To fight climate misinformation, point to the man behind the curtain

Ars Technica » Scientific Method 2019-01-18

Protest sign from a rally against the Kinder Morgan oil pipeline on Burnaby Mountain, BC.

Enlarge / Protest sign from a rally against the Kinder Morgan oil pipeline on Burnaby Mountain, BC. (credit: flickr user: Mark Klotz)

In 2018, Gallup’s annual environment survey found that overall concern about climate change in the US was roughly stable. But within that stability was a growing divide. The 87 percent of Democrats who reported in 2017 that they believe global warming is a result of human activity bumped up slightly to 89 percent in 2018. Meanwhile, for Republicans, that number dipped from 40 percent in 2017 to 35 percent in 2018.
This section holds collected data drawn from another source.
Simulation summary

| formula | space group | theory | result |
|---|---|---|---|
| Sc3InN2 | P63/mmc | DFT (r2SCAN) | compliances at 0 K (S11 + S12) 3.11 1/TPa; compliances at 0 K (S13) -0.64 1/TPa; compliances at 0 K (S33) 4.26 1/TPa |
| InGaAs2 | I-42d | r²SCAN+rVV10 | compliances at 0 K (S11 + S12) 10.2 1/TPa; compliances at 0 K (S13) -5.21 1/TPa; compliances at 0 K (S33) 15.7 1/TPa |
| GaAlO3 | R32 | DFT (r2SCAN) | compliances at 0 K (S11 + S12) 1.85 1/TPa; compliances at 0 K (S13) -0.55 1/TPa; compliances at 0 K (S33) 2.68 1/TPa |
| SrV4O9 | P4/n | r²SCAN+U | compliances at 0 K (S11 + S12) 5.26 1/TPa; compliances at 0 K (S13) -4.67 1/TPa; compliances at 0 K (S33) 36.6 1/TPa |
| orthorhombic nickel monosilicide | Pnma | DFT (r2SCAN) | compliances at 0 K (S11) 6.44 1/TPa; compliances at 0 K (S22) 11.4 1/TPa; compliances at 0 K (S33) 6.79 1/TPa; compliances at 0 K (S12) -5.27 1/TPa; compliances at 0 K (S13) 0.68 1/TPa; compliances at 0 K (S23) -4.85 1/TPa |
| TaZn2 | P63/mmc | DFT (r2SCAN) | compliances at 0 K (S11 + S12) 3.07 1/TPa; compliances at 0 K (S13) -0.99 1/TPa; compliances at 0 K (S33) 3.86 1/TPa |
| Ca3Al3SbSi2O14 | P321 | DFT (r2SCAN) | compliances at 0 K (S11 + S12) 5.23 1/TPa; compliances at 0 K (S13) -1.77 1/TPa; compliances at 0 K (S33) 5.42 1/TPa |
| pyrophanite (manganese titanate) | R-3 | r²SCAN+U | compliances at 0 K (S11 + S12) 2.67 1/TPa; compliances at 0 K (S13) -1.13 1/TPa; compliances at 0 K (S33) 5.12 1/TPa |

How can the misinformation campaign driving this divide be fought? Just reporting and reiterating the facts of anthropogenic climate change doesn’t seem to work. A paper in Nature Climate Change this week argues that attempts to counter misinformation need to draw on the research that is illuminating the bad actors behind climate denialism, the money funding them, and how their coordinated campaigns are disrupting the political process.

Facts alone won’t cut it

“It is not enough simply to communicate to the public over and again the scientific consensus on human-caused climate change,” write Justin Farrell, Kathryn McConnell, and Robert Brulle in their paper, because “individuals’ preexisting ideologies and values systems can play a significant role in whether they accept or reject scientific consensus.”